First news of the disaster reached Richmond on July 14, and created the greater distress because troops from the capital had been engaged in the operations.40 The extent of the reverse was magnified by McClellan's rhetorical congratulations to his troops. Most Southerners believed the triumph of Northern arms as great as McClellan represented it.41 Lee's first move was to urge that the strong position at Cheat Mountain, •five miles in rear of Beverly, should be held, not knowing that it had already been evacuated.42 His next step was to order the quasi-independent columns of Wise and Floyd to support the defeated little army.43 Thereafter he hurried troops forward and placed General W. W. Loring in temporary command, with instructions to cling to the mountain passes, to protect the railroad, and to organize a counter offensive as soon as he thought proper.44 Lee had overtaxed even his iron endurance during the strains of those difficult July weeks, but he would have gone at once in person to attempt to redeem the evil day had not President Davis desired him to remain in Richmond, in view of the imminence of a hard battle in front of Manassas.45
On that sector Beauregard had been receiving further reinforcements, and had organized his forces into brigades, which, unknown to President Davis, he had placed somewhat in advance of the position that Lee had selected for defense.46 On July 14, the very day that the first reports of Garnett's defeat had reached Richmond, James Chesnut, Jr., a South Carolina member of the Confederate Congress, came down from Manassas with a plan for p536 the consideration of Mr. Davis.
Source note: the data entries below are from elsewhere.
Estimates, from a fitted model

ML-estimated band gap [electron volts]:
Al$_4$InSbTe$_9$ = 1.13
tetragonal SrGa$_2$S$_4$ (strontium thiogallate) (No. 140) = 3.92
Sn0.997Se0.92Te0.08 = 0.73
orthorhombic CrSb$_{0.06}$P$_{0.94}$O$_4$ (No. 63) = 3.42
Pt$_{0.485}$Fe$_{0.485}$S$_2$ = 0.72
Cs$_{1.6}$Rb$_{0.4}$WCl$_6$ = 1.76
Ce8Ga2Te15 (I41cd) = 0.91
Li$_6$Mg$_3$Na$_3$P$_5$ = 2.20
Sm$_3$Fe$_{0.08}$B$_{0.92}$Se$_3$O$_3$ = 1.70
KEuSi$_{0.7}$Ge$_{0.3}$S$_4$ = 1.75
BH$_4$C$_6$S$_2$Cl = 3.10
BaO$_4$Pd$_3$ = 0.41
Ge$_2$N$_2$O$_2$Sr = 3.86
Li$_{0.58}$Cu$_{1.42}$ZnBaS$_4$ = 1.61
Cr$_3$O$_{16}$Rb$_2$Se$_3$ = 1.95
Hf$_{0.9}$Ti$_{0.1}$Se$_2$ = 0.86
Br$_6$Rb$_2$Zr = 3.41
Cu12As4S12.25Se0.75 = 1.68
Mg$_{0.37}$Mn$_{0.63}$GeN$_2$ = 2.71
AsNb$_2$Rb$_3$S$_{11}$ = 2.04
Bi$_2$Te$_{0.67}$S$_{2.33}$ = 0.42
LiYbS$_2$ (lithium ytterbium sulfide) = 2.70
BCaFeO$_4$ = 2.39
Hg$_2$PbS$_4$ = 1.75
Nd0.05InSb0.95Te3 (P21/m) = 0.44
BiLaSe$_3$ = 0.43
BiGaNi$_2$O$_5$ = 2.49
LiO$_2$Sm = 5.35
K3.96Tl0.04OsO4 = 0.91
ClO$_2$SbSn = 2.61
In$_{0.03}$Ga$_{0.97}$Se = 2.06
Cs2K2Te0.6W0.4O5 = 3.57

The President was sick with one of the recurring attacks that almost blinded and paralyzed him, but he immediately called a conference to which he summoned General Lee and Adjutant General Cooper. When they came together, in the parlor of the Spotswood Hotel, Mr. Chesnut proceeded to outline, from brief notes, a grandiose strategic plan that Beauregard had directed him to submit for approval. Beauregard, he said, was of opinion that the Federals would have two lines of advance southward from the Washington defenses — one to threaten the force at Manassas, and the other to cut the communications with Johnston. That done, the Federals would be able to force Beauregard to fight at a disadvantage. Consequently, Beauregard proposed that Johnston should lend him 20,000 troops, with which force he would attack and defeat McDowell in front of Fairfax Courthouse. Next, he would detach 10,000 of his men to reinforce Johnston in overwhelming Patterson near Winchester. With Patterson destroyed, Garnett would be given sufficient troops to crush McClellan. Then Johnston and Garnett would march into Maryland and attack Washington from the rear, while Beauregard assailed the capital from the South.47
Davis and Lee opposed this plan on obvious grounds: it involved impossible concentration; it assumed Garnett and Johnston were much stronger than they actually were; it took for granted that the enemy would fight a superior force in front of Washington instead of retiring within the fortifications of the city; and, finally, it postulated a continuing offensive power the Confederate forces would not possess after so much marching and fighting.48 The whole scheme was so impractical that probably neither the President nor Lee would have remembered it had not Beauregard subsequently brought it up in his report on First Manassas.49 In discussing the situation, however, Davis and Lee again considered the plan previously formulated for co-ordinated action by Beauregard and Johnston. At the time of the conference the President did not consider that McDowell had sufficiently developed his purpose to justify an order for Johnston's withdrawal from the valley. The blow, as he then saw the p537 situation, might as readily fall in the valley as at Manassas. The practical and all-important problem was that of so timing the march of Beauregard or of Johnston, as the offensive might require, as not to jeopardize the other.50
What followed was under the personal direction of the President, rather than of Lee. On the 17th, Beauregard reported his outposts attacked and called for reinforcements from Johnston and also from General T. H. Holmes, who was commanding at Fredericksburg.51 Davis promptly ordered Johnston to go to Beauregard's help, if practicable.52 Receiving this order at 1 A.M. on July 18, Johnston set out as soon as he could dispose of his sick, and at noon on the 20th arrived at Manassas with the van of his army.53 Meantime, from Richmond and from Lynchburg every company that the railroads could transport was hurried forward by Davis.54 It was currently believed in the capital that the last disposable troops around the city had been moved to the front where, by this time, the whole South knew the first great battle of the war was about to be fought.55
Lee's anxiety over the situation was apparent to all his visitors.56 He of course wished to go to Manassas, but Davis considered it more important that he remain in Richmond.57 On Sunday morning, July 21, a very clear and mild day,58 President Davis found himself unable to endure the inaction he felt compelled to enjoin upon Lee. Taking a special train for the scene of the battle he left Lee to wait and to agonize. Private messages received during the forenoon told of minor advantages on either side. Then came several hours without authentic news, when rumor did its worst with wild tales of Confederate débâcle and a victorious Federal march on Richmond. After dark fell the official dispatches began to trickle in. Presently this one arrived:
Manassas, July 21, 1861.
We have won a glorious though dear-bought victory. Night closed on the enemy in full flight and closely pursued.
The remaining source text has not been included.